US 12,288,127 B2
Efficient synthesis of optimal multi-qubit Clifford circuits
Sergey Bravyi, Ossining, NY (US); Joseph Latone, San Francisco, CA (US); and Dmitri Maslov, New Canaan, CT (US)
Assigned to INTERNATIONAL BUSINESS MACHINES CORPORATION, Armonk, NY (US)
Filed by International Business Machines Corporation, Armonk, NY (US)
Filed on Oct. 9, 2020, as Appl. No. 17/066,916.
Prior Publication US 2022/0114468 A1, Apr. 14, 2022
Int. Cl. G06N 10/00 (2022.01); G06F 7/76 (2006.01); G06F 17/16 (2006.01)

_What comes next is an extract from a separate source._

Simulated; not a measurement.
{"formula": "Pb4VO5(BO3)", "space_group": "P2_1/c", "property": "refractive index and optical absorption", "method": {"name": "r²SCAN by independent particles, moved to HSE06's gap, without excitons, local fields, phonons or spin–orbit coupling", "program": "dft", "known_error": "In our tests on 54 crystals with direct gaps over 1.2 eV, it missed the refractive index measured below the gap by 3% on average, while Abbe numbers were about a quarter too high, and absorption near the edge was often only half the measured."}, "notes": ["If p, d or f levels of Pb form a band edge, spin–orbit coupling mixes them, which can brighten a weak or forbidden transition, though not one that parity forbids, and can shrink the spread between polarisations.", "The onsets share the error of HSE06's gap. In our tests on 25 oxides of early transition metals to which it gave 2 to 4 eV, HSE06 missed the measured gap, mostly an edge of absorption, by 0.4 eV on average, and was usually too wide.", "Coordinates of k are in the reciprocal axes of the conventional cell.", "The remaining notes are on the crystal's structure and ground state.", "In our tests on thirteen oxides of pentavalent V, the gap in r²SCAN was from 13% narrower than the measured one to 30% wider, and more often wider.", "With spin–orbit coupling a gap in r²SCAN is usually too narrow, so it needn't be nearer the real one than the gap without."], "caution": "Some of these results are doubtful; see the notes after them.", "values": {"refractive_index_at_long_wavelengths": 2.19, "electronic_permittivity": 4.79, "refractive_index_at_589_nm": 2.27, "refractive_index_at_589_nm_by_polarisation": {"perpendicular to the ab plane": 2.24, "along b": 2.28, "along a": 2.29}, "birefringence_at_long_wavelengths": 0.044, "birefringence_at_589_nm": 0.056, "abbe_number": 20, "onset_of_direct_absorption_at_1_per_μm_eV": 4.1, "onset_above_band_gap_eV": 0.1, "onset_of_direct_absorption_at_10_per_μm_eV": 4.21, "direct_absorption_at_589_nm_per_μm": 0, "efficiency_of_an_ideal_solar_cell_0.5_μm_thick_by_direct_absorption_percent": 0.0}, "structure": {"cell": {"a": 10.442, "b": 7.143, "c": 12.964, "beta": 113.03}, "sites": [["Pb", "4e", 0.0433, 0.1908, 0.4229], ["Pb", "4e", 0.2555, 0.0103, 0.798], ["Pb", "4e", 0.2639, 0.5142, 0.7685], ["Pb", "4e", 0.3558, 0.7297, 0.0669], ["V", "4e", 0.3965, 0.2453, 0.1003], ["B", "4e", 0.037, 0.7378, 0.3584], ["O", "4e", 0.0251, 0.1285, 0.5982], ["O", "4e", 0.036, 0.0952, 0.2106], ["O", "4e", 0.1783, 0.7496, 0.8831], ["O", "4e", 0.2045, 0.7122, 0.1653], ["O", "4e", 0.2834, 0.0612, 0.0856], ["O", "4e", 0.3145, 0.0995, 0.4943], ["O", "4e", 0.429, 0.1406, 0.7229], ["O", "4e", 0.4492, 0.6707, 0.4046]], "relaxed_in": "r²SCAN", "starting_structure": "a calculated one from the Materials Project"}, "ground_state": {"method": "r²SCAN", "program": "dft", "energy_above_hull_meV_per_atom": 0, "magnetic_order": "none"}, "notes_on_the_results": {"notes": ["Every transition is moved up by 0.86 eV, which makes the least direct gap 4.04 eV, as in HSE06. The band gap in HSE06 is 3.99 eV, and without phonons nothing is absorbed between the two.", "The transition across r²SCAN's least direct gap, at a point near k = (0.5, 0.23, 0), is weak: its Kane energy 2|p|²/m is 0.08 eV, as a mean over polarisations. The first transition at that point whose mean Kane energy is 1 eV or more lies 0.81 eV higher.", "Some polarisation reaches 1 per μm at 4.08 eV, and at 4.17 eV all of them do, a spread of 0.10 eV. The first polarisation lies at 10° from a and the last at 37° from c, 66° apart.", "Up to 11 eV, the mean ε₂, smoothed by 0.1 eV, has a peak of 7.3 at 7.3 eV.", "Spin–orbit coupling, which is left out, narrows the least direct gap by 0.16 eV, and may move the onsets by as much.", "The remaining notes are on the crystal's structure and ground state.", "The ground state's band edges weren't searched for again with spin–orbit coupling, so its gap with that may be too wide."]}, "run_times": {"this_property": ["HSE06 single point with band energies (56 atoms, 9 k-points, bands at 9 k-points): 2.0 min on 32 vCPUs (Intel Xeon).", "r²SCAN single point with independent-particle optics (56 atoms, 24 k-points, 12-point k-mesh for the optics, 442 bands, k·p interpolation between the k-points): 70 s on 16 vCPUs (AMD EPYC).", "r²SCAN single point with independent-particle optics (56 atoms, 24 k-points, 1 k-point for the optics, 111 empty bands): 88 s on 16 vCPUs (Intel Xeon).", "Together these used 1.8 vCPU-hours."]}}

CPC G06N 10/00 (2019.01) [G06F 7/76 (2013.01); G06F 17/16 (2013.01)] 15 Claims
OG exemplary drawing
 
6. A computer-implemented method, comprising:
receiving, by a device operatively coupled to a processor, as input a number n representing a quantity of qubits; and
generating, by the device and via a cost-invariant reduction function, as output a library of different n-qubit canonical representatives that respectively correspond to different cost-invariant equivalence classes of n-qubit Clifford group elements, wherein the cost-invariant equivalence classes are classes that are equivalent in terms of entangling-gate cost;
receiving, by the device, as input a suboptimal n-qubit Clifford operator;
computing, by the device, the cost of the suboptimal n-qubit Clifford operator; and
searching, by the device, the library of n-qubit canonical representatives and determining or identifying an optimal n-qubit Clifford operator that implements the suboptimal n-qubit Clifford operator and is lower cost than the cost of the suboptimal n-qubit Clifford operator.